Jones justifies race favouritism

Canterbury University student Ollie Jones backed up pre-race favouritism and Dunedin dentist Jacob Grieve won his first Calder race in the opening round of the Calder Stewart Cycling Series.

Held in Southland for the first time, Jones won the elite men’s 141km race in 3hr 19min, edging out Campbell Pithie and Luke Price in a tight sprint finish.

In the masters race, Grieve got away from his breakaway companions Andy Hilton and Stu Crook with 9km of the 101km masters race left and held off the chasing peloton to win in 2hr 32min.

Jones, who had shown good form in last month’s elite and under-23 road national championships in Cambridge, made sure he was in the day’s key break of 14 riders that escaped after 10km and which included Pithie and Price.

The group worked well to establish and hold its lead until Jones put the pressure on up a climb with 55km left, and the group of 14 became eight.

The closing kilometres saw a jostling for position with the group’s best sprinter Bailey O’Donnell having to do a quick bike change with team-mate Andrew Bidwell with 5kms left.

That left him to chase back through the vehicle convoy but he failed to regain contact with the leaders.

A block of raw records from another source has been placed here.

Relaxed structures: RhCu2Al3

In RhCu2Al3, one Al atom in 12 (next to 6 Al, 4 Cu and 4 Rh) was replaced by Si, Ge or Pb. All runs used one cell of 24 atoms, in which the atoms and the lattice relaxed.

RhCu2Al3 (P4/mmm), relaxed in r2SCAN+SOC:
{"group": "P4/mmm", "cell": {"a": 3.014, "c": 8.62}, "sites": [["Al", "1d", 0.5, 0.5, 0.5], ["Al", "2h", 0.5, 0.5, 0.1666], ["Cu", "2g", 0, 0, 0.3345], ["Rh", "1a", 0, 0, 0]]}

RhCu2Al3 (P4/mmm), relaxed in HSE06:
{"group": "P4/mmm", "cell": {"a": 3.027, "c": 8.654}, "sites": [["Al", "1d", 0.5, 0.5, 0.5], ["Al", "2h", 0.5, 0.5, 0.1635], ["Cu", "2g", 0, 0, 0.3329], ["Rh", "1a", 0, 0, 0]]}

Si substituting for Al (next to 6 Al, 4 Cu and 4 Rh) in RhCu2Al3 (P4/mmm), 1 in 12, relaxed in r2SCAN:
{"group": "I4mm", "cell": {"a": 6.034, "c": 17.144}, "sites": [["Al", "2a", 0, 0, 0.1659], ["Al", "2a", 0, 0, 0.5025], ["Al", "2a", 0, 0, 0.6673], ["Al", "2a", 0, 0, 0.8343], ["Al", "2a", 0, 0, 0.9969], ["Al", "4b", 0, 0.5, 0.167], ["Al", "4b", 0, 0.5, 0.3338], ["Al", "4b", 0, 0.5, 0.4996], ["Cu", "8c", 0.2404, 0.2404, 0.4162], ["Cu", "8c", 0.2469, 0.2469, 0.0824], ["Rh", "8c", 0.2466, 0.2466, 0.252], ["Si", "2a", 0, 0, 0.3304]]}

Si substituting for Al (next to 6 Al, 4 Cu and 4 Rh) in RhCu2Al3 (P4/mmm), 1 in 12, relaxed in PBEsol:
{"group": "I4mm", "cell": {"a": 6.042, "c": 17.051}, "sites": [["Al", "2a", 0, 0, 0.1658], ["Al", "2a", 0, 0, 0.5029], ["Al", "2a", 0, 0, 0.6673], ["Al", "2a", 0, 0, 0.8345], ["Al", "2a", 0, 0, 0.9965], ["Al", "4b", 0, 0.5, 0.1669], ["Al", "4b", 0, 0.5, 0.334], ["Al", "4b", 0, 0.5, 0.4996], ["Cu", "8c", 0.2394, 0.2394, 0.4162], ["Cu", "8c", 0.2465, 0.2465, 0.0824], ["Rh", "8c", 0.2465, 0.2465, 0.2519], ["Si", "2a", 0, 0, 0.3301]]}

Si substituting for Al (next to 6 Al, 4 Cu and 4 Rh) in RhCu2Al3 (P4/mmm), 1 in 12, relaxed in r2SCAN+SOC:
{"group": "I4mm", "cell": {"a": 6.034, "c": 17.142}, "sites": [["Al", "2a", 0, 0, 0.1658], ["Al", "2a", 0, 0, 0.5024], ["Al", "2a", 0, 0, 0.6673], ["Al", "2a", 0, 0, 0.8343], ["Al", "2a", 0, 0, 0.9969], ["Al", "4b", 0, 0.5, 0.1669], ["Al", "4b", 0, 0.5, 0.3338], ["Al", "4b", 0, 0.5, 0.4996], ["Cu", "8c", 0.2405, 0.2405, 0.4162], ["Cu", "8c", 0.2471, 0.2471, 0.0823], ["Rh", "8c", 0.2465, 0.2465, 0.252], ["Si", "2a", 0, 0, 0.3304]]}

Si substituting for Al (next to 6 Al, 4 Cu and 4 Rh) in RhCu2Al3 (P4/mmm), 1 in 12, relaxed in HSE06:
{"group": "I4mm", "cell": {"a": 6.073, "c": 17.158}, "sites": [["Al", "2a", 0, 0, 0.1672], ["Al", "2a", 0, 0, 0.5022], ["Al", "2a", 0, 0, 0.6689], ["Al", "2a", 0, 0, 0.8329], ["Al", "2a", 0, 0, 0.997], ["Al", "4b", 0, 0.5, 0.1685], ["Al", "4b", 0, 0.5, 0.3324], ["Al", "4b", 0, 0.5, 0.4996], ["Cu", "8c", 0.2407, 0.2407, 0.4155], ["Cu", "8c", 0.2473, 0.2473, 0.0831], ["Rh", "8c", 0.2463, 0.2463, 0.252], ["Si", "2a", 0, 0, 0.3283]]}

Ge substituting for Al (next to 6 Al, 4 Cu and 4 Rh) in RhCu2Al3 (P4/mmm), 1 in 12, relaxed in r2SCAN:
{"group": "I4mm", "cell": {"a": 6.066, "c": 17.135}, "sites": [["Al", "2a", 0, 0, 0.0016], ["Al", "2a", 0, 0, 0.1651], ["Al", "2a", 0, 0, 0.4984], ["Al", "2a", 0, 0, 0.6677], ["Al", "2a", 0, 0, 0.8315], ["Al", "4b", 0, 0.5, 0.1666], ["Al", "4b", 0, 0.5, 0.3329], ["Al", "4b", 0, 0.5, 0.4997], ["Cu", "8c", 0.2436, 0.2436, 0.9179], ["Cu", "8c", 0.2472, 0.2472, 0.582], ["Ge", "2a", 0, 0, 0.3366], ["Rh", "8c", 0.2484, 0.2484, 0.2503]]}

Ge substituting for Al (next to 6 Al, 4 Cu and 4 Rh) in RhCu2Al3 (P4/mmm), 1 in 12, relaxed in PBEsol:
{"group": "I4mm", "cell": {"a": 6.074, "c": 17.038}, "sites": [["Al", "2a", 0, 0, 0.0021], ["Al", "2a", 0, 0, 0.1651], ["Al", "2a", 0, 0, 0.4977], ["Al", "2a", 0, 0, 0.6677], ["Al", "2a", 0, 0, 0.8314], ["Al", "4b", 0, 0.5, 0.1666], ["Al", "4b", 0, 0.5, 0.3331], ["Al", "4b", 0, 0.5, 0.4996], ["Cu", "8c", 0.2422, 0.2422, 0.918], ["Cu", "8c", 0.2463, 0.2463, 0.582], ["Ge", "2a", 0, 0, 0.3367], ["Rh", "8c", 0.2484, 0.2484, 0.2502]]}

Ge substituting for Al (next to 6 Al, 4 Cu and 4 Rh) in RhCu2Al3 (P4/mmm), 1 in 12, relaxed in r2SCAN+SOC:
{"group": "I4mm", "cell": {"a": 6.066, "c": 17.139}, "sites": [["Al", "2a", 0, 0, 0.0016], ["Al", "2a", 0, 0, 0.1651], ["Al", "2a", 0, 0, 0.4984], ["Al", "2a", 0, 0, 0.6677], ["Al", "2a", 0, 0, 0.8315], ["Al", "4b", 0, 0.5, 0.1666], ["Al", "4b", 0, 0.5, 0.333], ["Al", "4b", 0, 0.5, 0.4997], ["Cu", "8c", 0.2435, 0.2435, 0.9179], ["Cu", "8c", 0.2472, 0.2472, 0.582], ["Ge", "2a", 0, 0, 0.3366], ["Rh", "8c", 0.2483, 0.2483, 0.2503]]}

Ge substituting for Al (next to 6 Al, 4 Cu and 4 Rh) in RhCu2Al3 (P4/mmm), 1 in 12, relaxed in HSE06:
{"group": "I4mm", "cell": {"a": 6.103, "c": 17.164}, "sites": [["Al", "2a", 0, 0, 0.0026], ["Al", "2a", 0, 0, 0.167], ["Al", "2a", 0, 0, 0.4969], ["Al", "2a", 0, 0, 0.6694], ["Al", "2a", 0, 0, 0.8297], ["Al", "4b", 0, 0.5, 0.1681], ["Al", "4b", 0, 0.5, 0.3314], ["Al", "4b", 0, 0.5, 0.4996], ["Cu", "8c", 0.2411, 0.2411, 0.9172], ["Cu", "8c", 0.2458, 0.2458, 0.5826], ["Ge", "2a", 0, 0, 0.3355], ["Rh", "8c", 0.2484, 0.2484, 0.2504]]}

Pb substituting for Al (next to 6 Al, 4 Cu and 4 Rh) in RhCu2Al3 (P4/mmm), 1 in 12, relaxed in r2SCAN:
{"group": "I4mm", "cell": {"a": 6.121, "c": 17.457}, "sites": [["Al", "2a", 0, 0, 0.0113], ["Al", "2a", 0, 0, 0.1657], ["Al", "2a", 0, 0, 0.5026], ["Al", "2a", 0, 0, "2/3"], ["Al", "2a", 0, 0, 0.8249], ["Al", "4b", 0, 0.5, 0.1657], ["Al", "4b", 0, 0.5, 0.3306], ["Al", "4b", 0, 0.5, 0.499], ["Cu", "8c", 0.2181, 0.2181, 0.9209], ["Cu", "8c", 0.2431, 0.2431, 0.5819], ["Pb", "2a", 0, 0, 0.3453], ["Rh", "8c", 0.2472, 0.2472, 0.7455]]}

Pb substituting for Al (next to 6 Al, 4 Cu and 4 Rh) in RhCu2Al3 (P4/mmm), 1 in 12, relaxed in PBEsol:
{"group": "I4mm", "cell": {"a": 6.129, "c": 17.344}, "sites": [["Al", "2a", 0, 0, 0.0119], ["Al", "2a", 0, 0, 0.1661], ["Al", "2a", 0, 0, 0.5025], ["Al", "2a", 0, 0, 0.6665], ["Al", "2a", 0, 0, 0.8247], ["Al", "4b", 0, 0.5, 0.1656], ["Al", "4b", 0, 0.5, 0.3309], ["Al", "4b", 0, 0.5, 0.4988], ["Cu", "8c", 0.2171, 0.2171, 0.9207], ["Cu", "8c", 0.2425, 0.2425, 0.5819], ["Pb", "2a", 0, 0, 0.3454], ["Rh", "8c", 0.2471, 0.2471, 0.7455]]}

Pb substituting for Al (next to 6 Al, 4 Cu and 4 Rh) in RhCu2Al3 (P4/mmm), 1 in 12, relaxed in r2SCAN+SOC:
{"group": "I4mm", "cell": {"a": 6.12, "c": 17.447}, "sites": [["Al", "2a", 0, 0, 0.0112], ["Al", "2a", 0, 0, 0.1655], ["Al", "2a", 0, 0, 0.5024], ["Al", "2a", 0, 0, 0.6667], ["Al", "2a", 0, 0, 0.825], ["Al", "4b", 0, 0.5, 0.1656], ["Al", "4b", 0, 0.5, 0.3307], ["Al", "4b", 0, 0.5, 0.499], ["Cu", "8c", 0.2184, 0.2184, 0.9208], ["Cu", "8c", 0.243, 0.243, 0.5818], ["Pb", "2a", 0, 0, 0.3454], ["Rh", "8c", 0.2474, 0.2474, 0.7456]]}

Pb substituting for Al (next to 6 Al, 4 Cu and 4 Rh) in RhCu2Al3 (P4/mmm), 1 in 12, relaxed in HSE06:
{"group": "I4mm", "cell": {"a": 6.172, "c": 17.404}, "sites": [["Al", "2a", 0, 0, 0.0113], ["Al", "2a", 0, 0, 0.1679], ["Al", "2a", 0, 0, 0.5023], ["Al", "2a", 0, 0, 0.6682], ["Al", "2a", 0, 0, 0.8232], ["Al", "4b", 0, 0.5, 0.1675], ["Al", "4b", 0, 0.5, 0.329], ["Al", "4b", 0, 0.5, 0.4988], ["Cu", "8c", 0.2175, 0.2175, 0.9194], ["Cu", "8c", 0.2429, 0.2429, 0.5826], ["Pb", "2a", 0, 0, 0.3445], ["Rh", "8c", 0.2467, 0.2467, 0.7459]]}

Jones claimed the elite men’s leader’s jersey while Pithie and Price won the under-23 and under-19 jerseys.

In the masters race, Andy Hilton rode off the front of the peloton with Grieve attached to his wheel. The pair successfully bridged the gap across to Stu Crooks 10 seconds up the road.

“Once we were all together off the front we just rode and worked hard,” Grieve said. He is in his second year of riding in the series as a master after a number of years racing in the elite ranks.

“With about 9km to go I just went full gas up a short power climb and got a gap and then although I was dying and cramping at times, just rode and held it to the line.

Dunedin’s Geoff Keogh took the over-50s leader’s jersey.